### Assignment:
In the records below, begin at the line containing "r²SCAN+rVV10 run on Rh4InTe8" and end at the line containing "DFT-r2SCAN run on CuIrRh6"; quote every line in that span exactly, including both boundary lines, and no others.

#### Data to process

Computed values

r²SCAN+U run on NpEuO4 (space group R-3m, #166) finished: Re(ε) at 633 nm = 8.2, imaginary part of the dielectric constant at a wavelength of 633 nm = 2.1
r²SCAN+rVV10 run on Y6Sb2Te3Se (space group C2/m) finished: Re(ε) at 633 nm = 3.1, imaginary part of the dielectric constant at a wavelength of 633 nm = 4.3
DFT-r2SCAN run on NiVNb (space group Amm2, #38) finished: Re(ε) at 633 nm = -2.9, imaginary part of the dielectric constant at a wavelength of 633 nm = 30
DFT-r2SCAN run on TaPd6Sn (space group P4/mmm) finished: Re(ε) at 633 nm = 2.0, imaginary part of the dielectric constant at a wavelength of 633 nm = 32
DFT-r2SCAN run on Sc3Pd4Sn (space group P4/mmm) finished: Re(ε) at 633 nm = -4.0, imaginary part of the dielectric constant at a wavelength of 633 nm = 9.5
DFT-r2SCAN run on Zn3Mo3N (space group Fd-3m, #227) finished: Re(ε) at 633 nm = 15, imaginary part of the dielectric constant at a wavelength of 633 nm = 29
DFT-r2SCAN run on RuY2LaCa (space group P4/mmm, #123) finished: Re(ε) at 633 nm = -3.6, imaginary part of the dielectric constant at a wavelength of 633 nm = 14
r²SCAN+rVV10 run on ZnCdAsBr (space group R3m, #160) finished: Re(ε) at 633 nm = 9.7, imaginary part of the dielectric constant at a wavelength of 633 nm = 1.6
DFT-r2SCAN run on Mo2Pd3Pt (space group Pmm2) finished: Re(ε) at 633 nm = 4.7, imaginary part of the dielectric constant at a wavelength of 633 nm = 32
DFT-r2SCAN run on SnIr2Mg (space group Fm-3m, #225) finished: Re(ε) at 633 nm = 3.3, imaginary part of the dielectric constant at a wavelength of 633 nm = 16
DFT-r2SCAN run on SrSc4Al5 (space group P4/mmm) finished: Re(ε) at 633 nm = -0.40, imaginary part of the dielectric constant at a wavelength of 633 nm = 25
DFT-r2SCAN run on Sc4AuC2As (space group P-6m2) finished: Re(ε) at 633 nm = 14, imaginary part of the dielectric constant at a wavelength of 633 nm = 21
DFT-r2SCAN run on Ba3Pb2PaO9 (space group P-3m1) finished: Re(ε) at 633 nm = 4.7, imaginary part of the dielectric constant at a wavelength of 633 nm = 1.2
DFT-r2SCAN run on PtNa6Ge2 (space group R-3m, #166) finished: Re(ε) at 633 nm = -4.7, imaginary part of the dielectric constant at a wavelength of 633 nm = 6.2
DFT-r2SCAN run on Ga2Mo3VC2 (space group P3m1, #156) finished: Re(ε) at 633 nm = 3.9, imaginary part of the dielectric constant at a wavelength of 633 nm = 14
DFT-r2SCAN run on Al3Ni2MgLa2 (space group Cm, #8) finished: Re(ε) at 633 nm = -0.91, imaginary part of the dielectric constant at a wavelength of 633 nm = 20
DFT-r2SCAN run on Mg4In4Ga (space group I4/mmm) finished: Re(ε) at 633 nm = -39, imaginary part of the dielectric constant at a wavelength of 633 nm = 17
DFT-r2SCAN run on Ga2Cu3 (space group C2/m, #12) finished: Re(ε) at 633 nm = -16, imaginary part of the dielectric constant at a wavelength of 633 nm = 17
r²SCAN+rVV10 run on SrAg2AlSe4 (space group I222) finished: Re(ε) at 633 nm = 4.5, imaginary part of the dielectric constant at a wavelength of 633 nm = 2.0
DFT-r2SCAN run on SnZn3 (space group P-1, #2) finished: Re(ε) at 633 nm = -30, imaginary part of the dielectric constant at a wavelength of 633 nm = 36
DFT-r2SCAN run on Hf3Ti4TaN8 (space group R-3m) finished: Re(ε) at 633 nm = -13, imaginary part of the dielectric constant at a wavelength of 633 nm = 3.6
DFT-r2SCAN run on IrTi8Si2 (space group C2/m, #12) finished: Re(ε) at 633 nm = 1.2, imaginary part of the dielectric constant at a wavelength of 633 nm = 22
DFT-r2SCAN run on CuTbSb2 (space group P4/nmm, #129) finished: Re(ε) at 633 nm = 5.0, imaginary part of the dielectric constant at a wavelength of 633 nm = 17
DFT-r2SCAN run on Au3SiBi (space group Imma, #74) finished: Re(ε) at 633 nm = -5.3, imaginary part of the dielectric constant at a wavelength of 633 nm = 24
DFT-r2SCAN run on ordered ScSe0.2S0.8 (space group Immm, #71) finished: Re(ε) at 633 nm = -5.7, imaginary part of the dielectric constant at a wavelength of 633 nm = 2.5
r²SCAN+rVV10 run on NiCa2Si (space group R3m, #160) finished: Re(ε) at 633 nm = -4.5, imaginary part of the dielectric constant at a wavelength of 633 nm = 8.4
r²SCAN+rVV10 run on Rh4InTe8 (space group F-43m, #216) finished: Re(ε) at 633 nm = 8.8, imaginary part of the dielectric constant at a wavelength of 633 nm = 14
DFT-r2SCAN run on Pd3Ca2Ge4Si (space group P-4m2, #115) finished: Re(ε) at 633 nm = -2.3, imaginary part of the dielectric constant at a wavelength of 633 nm = 13
DFT-r2SCAN run on CuIrRh6 (space group P4/mmm, #123) finished: Re(ε) at 633 nm = -34, imaginary part of the dielectric constant at a wavelength of 633 nm = 33
DFT-r2SCAN run on AlNi5Si (space group P4/mmm, #123) finished: Re(ε) at 633 nm = -12, imaginary part of the dielectric constant at a wavelength of 633 nm = 21
DFT-r2SCAN run on AgSr2O2F2 (space group I4/mmm, #139) finished: Re(ε) at 633 nm = 0.44, imaginary part of the dielectric constant at a wavelength of 633 nm = 0.28
DFT-r2SCAN run on Ga3CuPt4Ca2 (space group P-4m2, #115) finished: Re(ε) at 633 nm = -7.6, imaginary part of the dielectric constant at a wavelength of 633 nm = 17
Simulation summary

As measured, Ni2Si (Pnma) has a formation enthalpy of -132 kJ/mol (anti-PbCl2 type, low-temperature form, 298 K).
Q: What does revTPSS give for orthorhombic Ni₂Si?
A: The formation energy from the elements is -0.63 eV per atom.

Task: estimate the BLYP result for tetragonal Cr5 Ge3 [I4/mcm].
Answer: formation energy from the elements 0.18 eV per atom

Q: What does rev-vdW-DF2 give for Ba3Bi2TeO9 [P-3c1]?
A: The formation energy from the elements is -2.08 eV per atom.

Q: What does r2SCAN+rVV10, corrected for spin-orbit coupling give for cubic Os1 Te2 [Pa-3]?
A: The formation energy from the elements is -0.13 eV per atom.

In experiments on ThS2 (Pnma), the formation enthalpy is -626.3 kJ/mol (298 K).
Q: What does LAK give for cotunnite-type ThS₂?
A: The formation energy from the elements is -2.34 eV per atom.

Task: estimate the optB88-vdW result for scheelite-type LiGdF₄.
Answer: formation energy from the elements -3.94 eV per atom

In experiments on CrB (Cmcm), the formation enthalpy is -75.3 kJ/mol (298.15 K).
Task: estimate the AM05 result for orthorhombic CrB.
Answer: formation energy from the elements -0.60 eV per atom

As measured, BP (F-43m) has a formation enthalpy of -29 kcal/mol (cubic, 295 K, from violet phosphorus).
Q: What does DFT (PBEsol) give for zinc-blende BP?
A: The formation energy from the elements is -0.44 eV per atom.

Task: estimate the revTPSS result for tetragonal Ge2 Na2 Se6 Zn1 [I4/mcm].
Answer: formation energy from the elements -0.66 eV per atom

In the lab, H1 K1 O1 (P21/m) shows a formation enthalpy of -424.8 kJ/mol (298 K).
Q: What does r2SCAN0 give for monoclinic H1 K1 O1 [P2₁/c]?
A: The formation energy from the elements is -1.44 eV per atom.

Q: What does r2SCAN+D3 give for tetragonal Mn3 O8 Ta2 [I4₁/a] (remark: D3 may have made this false)?
A: The formation energy from the elements is -2.62 eV per atom.

In experiments on Tl2O (R-3m), the formation enthalpy is -43.18 kcal/mol (298 K).
Task: estimate the revPBE+D3 result for Tl2O [R-3m].
Answer: formation energy from the elements -0.55 eV per atom

Task: estimate the DFT (PBEsol) result for hexagonal As2 In2 Sr1 [P6₃/mmc].
Answer: formation energy from the elements -0.61 eV per atom

Task: estimate the HSE06+D3 result for orthorhombic Eu3 S9 Sb4 [Pnma].
Answer: formation energy from the elements -1.15 eV per atom

Experiment gives H3 In1 O3 (cubic, Im-3) a formation enthalpy of -916 kJ/mol.
Task: estimate the DFT (r2SCAN) result for rhombohedral H3 In1 O3 [R-3].
Answer: formation energy from the elements -1.37 eV per atom

As measured, CrSi2 (P6222) has a formation enthalpy of -100.5 kJ/mol (hexagonal, 298 K).
Task: estimate the AM05 result for C40 CrSi₂.
Answer: formation energy from the elements -0.53 eV per atom

In experiments on CaBr2 (Pnnm), the formation enthalpy is -683.8 kJ/mol (298.15 K).
Q: What does vdW-DF2 give for CaCl2-type CaBr₂?
A: The formation energy from the elements is -2.20 eV per atom.

Experiment gives SnS (Pnma) a formation enthalpy of -100 kJ/mol (298 K).
Q: What does r2SCAN+rVV10, corrected for spin-orbit coupling give for alpha-SnS [Pnma]?
A: The formation energy from the elements is -0.51 eV per atom.

Q: What does PET-MAD (a learned potential that was trained on r2SCAN), at its own relaxed structure and not DFT's give for half-Heusler TiPtSn [F-43m]?
A: The formation energy from the elements is -0.93 eV per atom.

Measurements on Al3 Pt2 (P-3m1) find a formation enthalpy of -475 kJ/mol (quoted from the de Boer and Pretorius compilations).
Q: What does rVV10 give for trigonal Al3 Pt2 [P-3m1]?
A: The formation energy from the elements is -0.93 eV per atom.

Task: estimate the vdW-DF-cx result for Er₂CdS₄ spinel.
Answer: formation energy from the elements -1.73 eV per atom

Q: What does vdW-DF3-opt2 give for L12 TiRh₃?
A: The formation energy from the elements is -0.64 eV per atom.

Task: estimate the rVV10 result for cubic Al1 Au2 Hf1 [Fm-3m].
Answer: formation energy from the elements -0.46 eV per atom

Q: What does vdW-DF3-opt2 give for ThCr2Si2-type BaPd₂As₂?
A: The formation energy from the elements is -0.78 eV per atom.

When SiSe2 (Ibam) is measured, the formation enthalpy is -180 kJ/mol (298 K, thermochemical tables).
Task: estimate the hybrid DFT (HSE06) result for orthorhombic SiSe₂.
Answer: formation energy from the elements -0.54 eV per atom

When La1 Pt1 (Cmcm) is measured, the formation enthalpy is -199 kJ/mol (298 K, high temperature calorimetry).
Task: estimate the MS2 result for orthorhombic La1 Pt1 [Cmcm].
Answer: formation energy from the elements -1.08 eV per atom

When O2 Sr1 (I4/mmm) is measured, the formation enthalpy is -156.4 kcal/mol (single crystal, 298 K).
Q: What does RPBE give for tetragonal O2 Sr1 [I4/mmm]?
A: The formation energy from the elements is -1.70 eV per atom.

Experiment gives Cl1 Cr1 O1 (Pmmn) a formation enthalpy of -566.47 kJ/mol, or -1.957 eV/atom (298 K).
Task: estimate the DFT (PBEsol) result for orthorhombic Cl1 Cr1 O1 [Pmmn].
Answer: formation energy from the elements -1.61 eV per atom

Task: estimate the optB86b-vdW result for rhombohedral Mn1 P1 Se3 [R-3].
Answer: formation energy from the elements -0.24 eV per atom

In experiments on Cu3 Sb1 Se4 (I-42m), the formation enthalpy is -178.6 kJ/mol (powder, 298 K, EMF).
Q: What does r2SCAN+D3 give for tetragonal Cu3 Sb1 Se4 [I-42m]?
A: The formation energy from the elements is -0.20 eV per atom.

Q: What does revTPSS give for YAB (YAl3(BO3)4) [R32]?
A: The formation energy from the elements is -2.86 eV per atom.

Measurements on Cu3Sn (phase not stated) find a formation enthalpy of -30.1 kJ/mol.
Task: estimate the rev-vdW-DF2 result for epsilon-Cu3Sn [Cmcm].
Answer: formation energy from the elements 0.00 eV per atom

########

### Finished exercise:
r²SCAN+rVV10 run on Rh4InTe8 (space group F-43m, #216) finished: Re(ε) at 633 nm = 8.8, imaginary part of the dielectric constant at a wavelength of 633 nm = 14
DFT-r2SCAN run on Pd3Ca2Ge4Si (space group P-4m2, #115) finished: Re(ε) at 633 nm = -2.3, imaginary part of the dielectric constant at a wavelength of 633 nm = 13
DFT-r2SCAN run on CuIrRh6 (space group P4/mmm, #123) finished: Re(ε) at 633 nm = -34, imaginary part of the dielectric constant at a wavelength of 633 nm = 33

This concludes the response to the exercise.